No. Socialism is radically egalitarian at least in its theory. While many socialist theorists view class identity as the path to achieving their end goal, socialism's end qualifier is "the people" - not the proletariats, not the bourgeois, not the capitalists, but the people in which all the former categories are wiped away as relics of a previous time. You and I both know the idiocy and impossibility of this goal, but from a strictly theoretical point it is socialism's professed desire - control of the means of production by the people. Hitler simply sought to achieve this by formenting nationalistic racial unity among Germans rather than the class warfare sought by other communist-socialist types. If you want to understand it more, read up on the WWI era marxists in Germany. WWI's outbreak sparked several major German leftist political thinkers into action to develop their deeply entrenched marxist thought in a new direction by synthesizing it with radical nationalism. The result emerged over the next two decades in the Nazi party. The Nazi movement didn't randomly pop up out of thin air. Ideas have consequences and the nazi system may be directly traced to its origins, which are indisputably of the far left.

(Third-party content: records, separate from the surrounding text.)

DFT results

- NbMoPt6 in P-6m2, No. 187, +1% [0001] uniaxial strain: DFT (r2SCAN) mean lateral strain ε_lat -0.276 %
First-principles data

[HSE06 hybrid DFT] Ti5Ru3 (P4/mmm): lowest ω_opt(Γ) (< 0 if imaginary) = 89.47 cm^-1
[DFT (PBEsol)] BaMnO6W (P312, no. 149), ε_[11-20] = -1%, uniaxial: lowest ω_opt(Γ) (< 0 if imaginary) = 64.81 cm^-1
[r2SCAN meta-GGA] InNZr2 MAX phase, uniaxial [0001] strain of +1.5%, laterally clamped: lowest ω_opt(Γ) (< 0 if imaginary) = 62.71 cm^-1
[DFT (PBEsol)] PtRu (P4/mmm, no. 123): lowest ω_opt(Γ) (< 0 if imaginary) = 163.7 cm^-1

Calculated properties

With DFT-r2SCAN, we obtain for Al2Ni2Si (P3m1, No. 156) a B0 of 162 GPa.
| compound | symmetry | case | functional | average volume per atom [Å³ per atom] | lab value |
|---|---|---|---|---|---|
| tantalum carbide (TaC) | P63/mmc, #194 | at 10 GPa | r2SCAN | 11.4 | TaC (Fm-3m) at ambient pressure: volume = 11.04 Å³/atom (diffraction) |
| lead zirconium oxide (PbZrO3) | P4mm, #99 | - | SevenNet-0 (machine-learned potential) | 15.2 | PbZrO3 (Pbam): volume = 14.25 Å³/atom (300 K, diffraction) |
| intermetallic Ti3Zn | Pm-3m, #221 | - | PW91 | 16.1 | - |
| γ-TiH | P42/mmc, #131 | at 10 GPa | LDA | 8.8 | - |
| niobium oxide (Nb2O5) | Pbam, #55 | ε_biax = -1.5% in the (001) plane | PBE | 17.3 | unstrained Nb2O5 (C2/c): volume = 11.91 Å³/atom (diffraction) |
| La5Si5I3 | C2/m | -1% biaxial strain in the (001) plane | PET-OMat-S (machine-learned potential) | 29.1 | - |
| cesium sodium gallium fluoride (Cs2NaGaF6) | Fm-3m, #225 | - | PBEsol | 16.2 | - |
| InTeCl | P63mc | - | PET-MAD-S 1.6+D3(BJ) (machine-learned potential) | 30.3 | - |
| intermetallic LiAu3 | I4/mmm, #139 | ε_biax = +2.25% in the (001) plane | PBE | 17.1 | unstrained LiAu3 (Pm-3m): volume = 15.68 Å³/atom (diffraction) |
| magnesium zinc sulfide (Mg2ZnS3) | P-3m1, #164 | - | MACE-MPA-0+D3(BJ) (machine-learned potential) | 16.6 | - |
| MgCdSSe | P3m1, #156 | - | PBE | 26.4 | - |
| Co3Au3Sn2 | R-3m | - | PBEsol | 16.4 | - |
Computed values

compound, symmetry, lab value, theory, volume [Å³/atom]
Ta2Mn2SiP, Pmc2_1, -, r2SCAN+rVV10, 13
boron monoselenide, P6_3/mmc, -, vdW-DF-cx, 16
InBrF2, Imma, -, r2SCAN+rVV10, 18
SnNbS2, P6_3/mmc, volume 20.78 Å³/atom (diffraction), r²SCAN, 21
Er2RhSi3, P6_3/mmc, volume 18.42 Å³/atom (diffraction), r2SCAN+rVV10, 18
Cr5Se8, C2/m, -, r²SCAN, 23
Li4Zr9N12, C2/m, -, r²SCAN, 12
MoIrPt2, C2/m, -, r²SCAN, 15
BaAuSi, P6_3/mmc, -, r²SCAN, 27
Ta3Zn2N2, P6_3/mmc, -, r²SCAN, 13
Sc8As4S3, C2/m, -, r²SCAN, 20
Ba4Pt6O19, I23, -, r²SCAN, 14
La8Gd8Al16O47, Pm, -, r²SCAN, 11
L10 TiGa, -, -, r²SCAN, 15
Co5Ge, P-3m1, -, r²SCAN, 11
K2Pb3O4, P1, -, r²SCAN, 22
Cd2ScTaO6, P2_1/c, -, r²SCAN, 12
Mn2FeRh3Sb2, P-4m2, -, r²SCAN, 15
tantalum monophosphide, P6_3/mmc, -, r²SCAN, 16
Rb3Ga10Sb7, I41md, -, r2SCAN+rVV10, 28
Fe2NiPt2Cu, Fdd2, -, r²SCAN, 13
magnesium gallium selenide, R-3m, -, HSE06+D3, 23
Au6AlSe2, P2_1/m, -, GGA-PBEsol, 20
Y7Co6Al5, Pmn2_1, -, r²SCAN, 19
ordered Ga0.25Al0.75N, Cm, -, r2SCAN+rVV10, 11
lutetium molybdate, P-42_1m, -, r²SCAN, 16
Ba2Co2O5, Imma, -, r2SCAN+U, 14
Zr6TlB10Bi, P3m1, -, r2SCAN+rVV10, 13
MgFeO2, Pmmn, -, r2SCAN+U, 10
LiCuNi2V2O8, C2/m, -, r2SCAN+rVV10, 10
La11Cr4ThN20, Cm, -, r²SCAN, 15
Cs17Pr18CuS36, P3m1, -, HSEsol, 31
DFT results

We ran DFT (PBE) on ZnFeNiO4 [#74] (-0.5% biaxial strain in the (100) plane) and found that its net magnetic moment μ is 0.0 μB per atom. We ran rev-vdW-DF2 on pyrochroite MnH2O2 [P-3m1] (remark: not the ground state) and found that its net magnetic moment μ is 1.0 μB per atom. We ran rev-vdW-DF2 on ordered W0.25Mo0.75Se2 [#25] (-1.2% biaxial strain in the (010) plane) and found that its longest Mo–X distance (X = first-shell neighbor) is 2.534 Å and its out-of-plane strain normal to (010) is 0.574 %. We ran DFT (PBE) on Ga4NP3 [P-4m2] and found that its computed min. direct gap is 0.505 eV. We ran SevenNet-0 (machine-learned potential) on a 2D sheet of BSb (+2% biaxial strain in its plane) (remark: without LO-TO splitting) and found that its highest optical phonon frequency at Γ is 428 cm^-1. We ran DFT (PBE) on YInN2 [Imm2] and found that its crystal density is 6.871 g cm⁻³, its mean nearest-neighbor separation is 2.355 Å, its lattice parameter a is 4.848 Å, its b-axis lattice constant is 4.850 Å and its unit cell dimension c is 19.05 Å. When ordered Sc0.75Al0.25N [#139] is calculated with DFT (PBE), the lattice parameter a is 4.448 Å, the unit cell dimension c is 8.766 Å, the crystal density is 4.172 g cm⁻³ and the mean nearest-neighbor separation is 2.161 Å. We ran DFT (PBE) on W3TeO12 [#47] and found that its formation energy per atom is -1.8 eV/atom. We ran MACE-MPA-0 (machine-learned potential) on Li2CaSiO4 [#152] and found that its lowest q = 0 optical phonon frequency ν_opt (minus sign if imaginary) is 97.83 cm^-1. When ordered Mg0.25Zn0.75Te [#25] is calculated with PBE+D3(BJ), the V/N is 30 Å³ per atom. We ran AM05 on CaTl2Sn [#123] and found that its V/N is 27 Å³ per atom. We ran DFT (LDA) on ordered Sn0.5Ge0.5 [#194] (remark: doubtful: it relaxed to a cell whose proportions differ from the given one's by over 8%) and found that its formation energy per atom is 0.1 eV/atom. We ran DFT (PBEsol) on Ga6PN5 [#157] and found that its V/N is 13 Å³ per atom. We ran DFT (PBEsol) on Mn3Sn [#194] (no spin) and found that its lattice parameter a is 5.385 Å, its unit cell dimension c is 4.104 Å, its crystal density is 9.138 g cm⁻³ and its mean nearest-neighbor separation is 2.456 Å. When orthorhombic NiGe [#62] is calculated with DFT (r2SCAN), the D(E) averaged from about 0.2 eV below to about 0.2 eV above EF is 0.304 states/eV per atom. When a 2D sheet of ordered In0.5Ga0.5S is calculated with DFT (PBE) (remark: doubtful), the hole effective mass (harmonic mean over directions) is 3.374 m0.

formula; space group; system; experimental value; method; remark; calculated bandgap energy [eV]
Y₂TiMoO₈; I4̄, No. 82; -; -; r2SCAN meta-GGA; -; 2.77
RbKAgSb; Ama2, No. 40; -; -; HSE12; -; 1.93
Mg₂CdBN₃; P6₃/mmc, No. 194; -; -; B3LYP; -; 1.18
TaPd; P4/nmm; +3% biaxial strain in the (001) plane, other dimensions held; -; HSE06 hybrid DFT; -; 0.00
Mg₂PdSi₂; P4/mbm, No. 127; -; -; r2SCAN meta-GGA; -; 0.00
ZrTi₃Ag₄In₄; P4̄3m, No. 215; -; -; evGW@r2SCAN; doubtful: the gap is so narrow that the bands may be crossed or inverted; 0.08
Cu2OSe; I-42d; -; -; optB88-vdW; -; 0.00
Ga₇P₂As₂Sb₃; R3m, No. 160; -; -; r2SCAN0; -; 1.04
silicon ditelluride; I4̄2d, No. 122; -; -; HSE06 hybrid DFT; -; 1.75
Ga₂Al₂PN₃; R3m, No. 160; -; -; HSE12s; -; 0.00
L12 TiNi3; Pm-3m; -; -; MS-PBEl; -; 0.00
Li₂SiSe₃; Imm2, No. 44; -; -; HSE12+SOC; -; 2.11
CoNiSi2; Pmc21; -; -; rev-vdW-DF2; -; 0.00
ZnHg₄Se₅; I4̄m2, No. 119; -; -; r2SCAN meta-GGA; -; 0.00
Rb₂CaMgF₆; Fm3̄m, No. 225; under 1.5 GPa pressure; -; HISS; -; 10.52
GaAl₂PAs₂; I4̄m2, No. 119; under uniaxial strain of +2% in the [001] direction; -; HSE06 hybrid DFT; -; 2.01
LiAgTe; Cmme; -; -; MGGAC; -; 2.30
InGa₂AlSb₄; Amm2, No. 38; -; -; DFT (PBEsol); doubtful: the gap is so narrow that the bands may be crossed or inverted; 0.04
BaFCl; P4/nmm, No. 129; using the EuFCl cell parameters; -; mBEEF; -; 6.09
CoBiS; Pmn2₁, No. 31; (010) in-plane biaxial strain of +2.25%; -; WC; -; 0.00
CuAl₂Se₃Br; Cm, No. 8; -; -; r2SCAN meta-GGA; -; 1.63
Hf2N2Se; Immm; on the lattice of Hf2N2S; -; HSE06 hybrid DFT; -; 2.91
Sc₃MgGa₂; P4/mmm, No. 123; -; -; HSE06 hybrid DFT; -; 0.00
La₂SrSnO₆; R3̄, No. 148; -; -; HSEsol; -; 5.23
KZrPO₅; C2/c, No. 15; -; -; HSE06 hybrid DFT; -; 5.61
lithium fluorosilicate; P3̄1m, No. 162; -; -; HSE06 hybrid DFT; -; 11.21
ZrTiAu; Imma, No. 74; using the ZrTiIr cell parameters; -; r2SCAN meta-GGA; -; 0.00
Ga4P3As; P-43m; -; GaP0.75As0.25 (alloy, F-43m): band gap 2.12 eV (300 K, indirect, single-crystal epitaxial film, optical measurement); PBEsol+D3(BJ); -; 1.23
NiSbAs; P21/c; -; -; PBEsol+DMFT; -; 0.00
TiGeSi₂O₈; Immm, No. 71; -; -; DFT (PBEsol); -; 1.62
YHfRu₂; P4/mmm, No. 123; -; -; WC; -; 0.00
CrAg5; Cmmm; -; -; DFT (PBEsol); -; 0.00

crystal	symmetry	theory	bulk elastic modulus [GPa]
ZrTi4C5	I4/m	r²SCAN	251
gamma-MgAgSb	-	r²SCAN	66
Zr3BeAlC4	R3m	r²SCAN+rVV10	220
YZr2TaO8	P2/c	r²SCAN	175
Zn3BeSe4	R3m	r²SCAN	68
Sm6Ni20As13	P-6	r²SCAN+rVV10	151
ScSe	P63/mmc	r²SCAN	87
Li2PdSn	F-43m	r²SCAN+rVV10	75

First-principles data

TM gives Al3CaOs2 (P4/mmm) a cell volume per atom of 16.3 Å^3/atom.
HSE gives Ag2AlInSe2Te2 (P1) a cell volume per atom of 29.4 Å^3/atom.
r²SCAN predicts that CSi2Sn (Fmm2) (+2.4% equibiaxial strain in (001)) has a cell volume per atom of 19.3 Å^3/atom.
r²SCAN gives InTe2Y (R-3m) a cell volume per atom of 34.1 Å^3/atom.
r²SCAN gives SrRhSb (P63/mmc) a cell volume per atom of 26.6 Å^3/atom.
DFT-LDA predicts that AlAsS3Se (P1) has a cell volume per atom of 22.6 Å^3/atom.
GGA-PBEsol gives TaCuGaAl (Pmmm) a cell volume per atom of 14.4 Å^3/atom.
optB88-vdW predicts that Sb2Sn2Sr (C2/m) has a cell volume per atom of 34.7 Å^3/atom.
r²SCAN predicts that cubic barium disilicide has a cell volume per atom of 25.5 Å^3/atom. In the lab, BaSi2 (P-3m1) shows a volume of 25.20 Å³/atom (diffraction).
r²SCAN gives As2BiCd3Sb3Sn3 (Cm) a cell volume per atom of 33.2 Å^3/atom.
GGA-PBEsol gives Cu2MnNi (I-4m2) a cell volume per atom of 11.4 Å^3/atom.
HSE predicts that PPdTi (P-62m) has a cell volume per atom of 14.2 Å^3/atom.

{"formula": "freestanding HfO₂ membrane with (101) faces and 8 cation layers, derived from the polar oIII polymorph (Pca2_1)", "case": "polar axis along c, each face with 3 extra O in peroxide form per 36 Å² surface cell", "xc": "LDA on r2SCAN+rVV10 geometries", "remark": "not checked against measurements; includes the effect of the field from its faces' net charge; it may have no barrier to the lower form; only metastable", "excess energy per surface area (mean of both faces, relative to the crystal and free O2 at 0 K) [J/m²]": 2.118, "energy relative to the bulk monoclinic (P21/c) phase and free O2 at 0 K [meV per cation]": 650.0, "energy change from the bare film (per O added as a peroxide, taking up O2, negative if favorable) [eV]": -0.067}
{"formula": "freestanding Hf₀.₅Zr₀.₅O₂ membrane with (001) faces and 12 cation layers, derived from the polar oIII polymorph (Pca2_1)", "case": "polar c axis, alternating Hf/Zr layers, bare surfaces named for the polarization before relaxation", "xc": "PBEsol on r2SCAN+rVV10 geometries", "remark": "not checked against measurements; the film left that phase as it relaxed, and what it became depends on the search", "excess energy per surface area (mean of both faces, relative to the crystal) [J/m²]": 1.660, "energy relative to the bulk monoclinic (P21/c) phase [meV per cation]": 284.2, "vacuum level at the polarization's positive face minus that at its negative face [eV]": -0.01}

The two are mutually exclusive.

Not in the least. If you wish to further discuss nazi politics and the horrid problems they create you should educate yourself on the topic. Hitler's combination of nationalism and socialism was the product of a left wing intellectual movement in the 1910's among German marxists who sought to make nationalism the tool by which their socialist world would be realized. They created a horrid and apalling system of left wing bilge that came to be known as nazi political thought and did so absent the nationalist-socialist contradiction you irrationally profess as a matter of fact for what seems to be no particular reason other than you've heard it stated on authority elsewhere.

They can and have been combined, by Hitler, Stalin, Mao, etc.,

Then they are not mutually exclusive.

but never without contradiction and intellectual dishonesty.

What's the contradiction then? Specifically state it. Then tell me why it doesn't stop the development of the 1910's political philosophy of the pre-nazi writers who gave birth to that very movement.

In Hitler's case, if you look at the historical record, you'll see he dropped the socialist plank of his platform after he offed Ernst Roehm in '34.

That he killed off a threat to his power who also happened to be an avowed socialist in no way means he abandoned socialism. On the same token, Hitler took an avowed leftie kook of far higher importance to the nazi movement than Roehm, Joe Goebbels, and made him a chief secondary and later the named successor as Fuehrer. Hitler offed Roehm because Roehm was a power threat and because competing communist factions were power threats. That does not in any way mean he could not and did not keep the commies that were loyal allies.